Trading robots cause stock market tsunamis
My thanks to a subscriber for this excellent article by Neil Johnson for CNN. Here is a latter portion:
However, there are two problems that make the future of high frequency trading of unique global concern, irrespective of how popular it becomes.
The first is a scientific one: Financial markets represent the largest-ever sociotechnical system in existence, with a mix of state-of-the-art communications and computational power operating at speeds approaching the natural speed limit of light. Yet nobody, including Einstein, has ever produced a theory that predicts what might go wrong in an ultrafast global network of interconnected machines that carry out millions of operations in the blink of an eye -- or what can be done to prevent or manage it.
This leads to the second problem. How can regulators and governments possibly decide how to manage this emerging ultrafast financial jungle if nobody yet fully understands it?
My fellow researchers and I recently uncovered glimpses of what is already going wrong in the form of escalating patterns of "sub-second tsunamis." These tsunamis are huge spikes and dips in the price of an individual stock. Although the Flash Crash was fast, lasting only a few minutes, these sub-second tsunamis are over in the blink of an eye -- and there are thousands of them. A 10% daily change in a major stock would guarantee breaking news coverage, but these tsunamis typically send the price plummeting to almost zero. However they go unnoticed since the price quickly recovers as other algorithms jump in for the kill.
Their existence reveals a remarkable difference between the human trading world above the typical human response time of one second, and the all-machine ecology of trading algorithms below one second.
Just like cracks propagating in a structure prior to mechanical failure, these sub-second tsunamis escalated in the lead up to the 2008 financial meltdown. Most importantly, the stock showing highest proliferation are the banks that are now associated with the crisis. Yet nobody knew at the time. Indeed our research predicts a growing zoo of such tsunamis in the future, with each species having its own characteristic twist and turns.
Governments need the financial equivalent of an air traffic control system in order to know how to manage this brave new world, and hence what rules (if any) to impose. This in turn will require a joint research program between trading houses, regulators and academics.
However, instead of using conventional economics, the methodological approach should be built around complex adaptive systems and dynamical networks. Generative market models must be tested in real-time against high resolution data, to see if they can reproduce the observed price exchange dynamics down to the sub-second scale.

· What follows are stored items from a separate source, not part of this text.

Simulation summary

[LDA+U] HfCaN2O8 (P-3, No. 147) (remark: doubtful): directionally averaged hole effective mass (harmonic mean) = 1.732 m_0
[TPSSh] FeTeCl7 (P1, No. 1): net spin moment = 0.56 Bohr magnetons per atom
[DFT (PBEsol)] AlRuZr4C2 (P-6m2, No. 187): density of states within about 0.2 eV of the Fermi energy = 0.600 states/eV per atom
[DFT (PBEsol)] Hf2ScLiO6 (R3, No. 146) (remark: doubtful): directionally averaged hole effective mass (harmonic mean) = 3.378 m_0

First-principles data

We ran r2SCAN+rVV10//rev-vdW-DF2 on the sublimation 1/2 Ga2(C8H14BO)2(Me)4(s) → GaBC10H20O(g) (C8H14BO has SMILES [O-]B1C2CCCC1CCC2) (molecular crystal, space group Ibam, 2 formula units per primitive cell) (remark: the same calculation in rev-vdW-DF2 missed its lab check on differences between like compounds) and found that its ΔE_sub (static, no vibrations) is 184.4 kJ/mol and its heat of sublimation at 298 K (approximated as static energy − 2RT) is 179.5 kJ/mol.

When the decomposition of adsorbed AlH(N(CH3)3) into adsorbed Al(N(CH3)3) and an adsorbed H atom on Ni(111) is calculated with rev-vdW-DF2 (remark: this method missed its lab check), the energy barrier for the surface reaction from the adsorbed initial state is 0.01 eV.

When the reaction O-SiH2(NHtBu)* + NH3 → O-SiH2(NH2)* + tBuNH2 (co-reactant's ligand exchange; following O-H* + SiH2(NHtBu)2 → O-SiH2(NHtBu)* + tBuNH2; the grafted Si is bonded to one O of the surface) on α-cristobalite SiO2(101) with 4.9 single silanols per nm² (1.63 nm² cell) is calculated with transition-state theory on HSE06-D3(BJ)//r2SCAN+rVV10 (remark: r2SCAN+rVV10 missed its lab check on barriers; a higher saddle may lie on the way; a lower path may exist; the products lie above the transition state), the log10 of the rate constant in s⁻¹ from the adsorbed state at 300 °C is 3.5 and the log10 of the rate constant in s⁻¹ from the adsorbed state at 400 °C is 4.7.

We ran LAK on r2SCAN geometries on an O atom (bonded to 2 In and 2 Zn; 3.46 Å from the defect) at an O vacancy (charge 0; the missing O was bonded to 2 In and 2 Zn; nearest metals Zn at 1.7 Å, In at 1.8 Å, In at 2.0 Å, Zn at 2.4 Å and Zn at 3.1 Å) in amorphous In-Ga-Zn oxide (In:Ga:Zn = 5:1:6) (remark: such values missed their lab check; a learned potential made the glass) and found that its ¹⁷O quadrupole coupling constant (C_Q) is 2.55 MHz.

We ran r2SCAN on an O atom (bonded to 4 Zn; 3.12 Å from the defect) at interstitial H (charge -1; as H on metal; nearest metals Zn at 1.7 Å, Zn at 1.8 Å, Zn at 2.4 Å, Zn at 2.6 Å and Zn at 2.6 Å) in amorphous phase of In-Ga-Zn-O with 1:1:4 cation stoichiometry (remark: not checked against measurements; a learned potential made the glass; usually not the lowest form at this charge; without the cell's charged background, about 0.2 eV higher per unit of positive charge; with the core hole its sign may differ) and found that its initial-state oxygen 1s core-electron binding energy minus its mean value in the film without defects is 0.04 eV and its O 1s binding energy shift in the initial-state approximation, relative to the same atom without the defect is 0.03 eV.

We ran PBEsol on HSE06 geometries on the model's 2 O atoms bonded to three In and one Zn in the amorphous InGaZnO4 in a stack of non-crystalline SiO2 layer over a non-crystalline InGaZnO4 underlayer (remark: atoms' shifts narrowly missed their lab check; one small model of the interface) and found that its avg. initial-state O 1s CLS vs. mean BE in the a-InGaZnO4 interior is 0.02 eV, its lower end of the range of initial-state O 1s binding energy shifts from the average line inside the amorphous InGaZnO4 is -0.02 eV and its maximum initial-state O 1s XPS chemical shift, measured from the mean peak position inside the amorphous InGaZnO4 is 0.06 eV.

When an O atom (bonded to C and Ge; O-C 1.41 Å, O-Ge 1.88 Å) of gaseous bis(1-dimethylamino-2-methyl-2-propoxo)germanium (Ge(dmamp)2) (isolated molecule) is calculated with r2SCAN ΔSCF on r2SCAN+rVV10 geometries, the O 1s binding energy (referenced to the vacuum level, calibrated to one measured line) is 535.57 eV, the O 1s binding energy shift relative to O bonded to 2 H in gas-phase H2O is -4.33 eV, the initial-state term of ΔE_B(O 1s) relative to O attached to 2 H in H2O gas is -1.57 eV and the final-state relaxation contribution to the O 1s chemical shift from oxygen bonded to 2 hydrogen atoms in the free H2O molecule is -2.76 eV.

When a P–H defect pair (P_Si–H_i) in 4H-carborundum [#186] (on the hexagonal site of Si, net spin 1 μB at charge +1 and 0 μB at charge 0, in a metastable form at charge 0) is calculated with HISS + one-dimensional multiphonon theory with HSE06 coupling (remark: one charge is never the lowest (negative U); from an extrapolated curve; other routes probably dominate; such values missed their lab check badly, and real capture can be far faster), the electron-capture cross section of the +1 charge state at 300 K, direct multiphonon process is 2.1e-21 cm².

When wurtzite Al0.75Sc0.25N with Y on 16.7% of the cation sites ((0001) film at +2% biaxial strain, one quasi-random Al28Sc12Y8N48 cell) is calculated with r2SCAN+rVV10, the effective CN of N is 3.6 and the mean bond distance of N to its bonded neighbours is 1.988 Å.

We ran PBEsol on r2SCAN geometries on Co_Al at the (112) APB in ruthenium monoaluminide (RuAl) [#221] (with a shift of 1/2[11-1], after sliding sideways from the ideal structure) (remark: not checked against measurements; this method finds another magnetic state) and found that its E_seg at the site nearest the fault plane, negative for binding is -0.794 eV.

We ran r2SCAN on rock-salt tin monophosphide (r2SCAN structure) and found that its Sharvin conductance per unit area through the (001) plane is 0.727 ×10¹⁵ S/m², its Sharvin conductance per unit area through the (110) plane is 0.831 ×10¹⁵ S/m² and its Sharvin conductance per unit area through the (111) plane is 0.875 ×10¹⁵ S/m².

When C on Zn's site in ZnTe [F-43m] (with the pure elements as reservoirs) is calculated with r2SCAN+rVV10 with HSE06 band edges (remark: not checked against measurements), the midgap formation energy is 5.83 eV and the defect charge state q (E_F at midgap) is 0.00 e.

Our own research predicts that these sub-second market movements will be neither completely unpredictable nor predictable, but will instead have pockets of predictability that come and go in particular ways. Estimates of the market share of different trading algorithms will enable real-time system management, while ensuring that the secrecy of individual trading entities remains intact.
Without such a financial Manhattan Project, regulatory bodies will effectively be flying blind and may end up doing more harm than good.
Regulatory bodies will never be able to catch up with the latest in high frequency trading (HFT) because they are not developing it. Also, I do not think a ban on HFT would be very effective. Aside from having a Luddite quality, bans would be easily circumvented because HFT is already internationally pervasive and cuts across many markets, not just stocks and not just in the USA.
However, HFT should be discouraged because it is highly predatory, often illegal and usually unethical. News events that robots can profit from are infrequent relative the amount of HFT that now occurs. HFT firms are often front running and they also engage in a form of sonar fishing, by triggering stops, affecting sentiment and shaking out other traders and investors with lightening (now-you-see-it-now-you-don’t) raids.
Market makers and exchanges could negate a portion of HFT’s advantage by delaying order execution times by at least several seconds. However, we are a long way from that in terms of global markets, although the commendable Brad Katsuyama of IEX has made a start.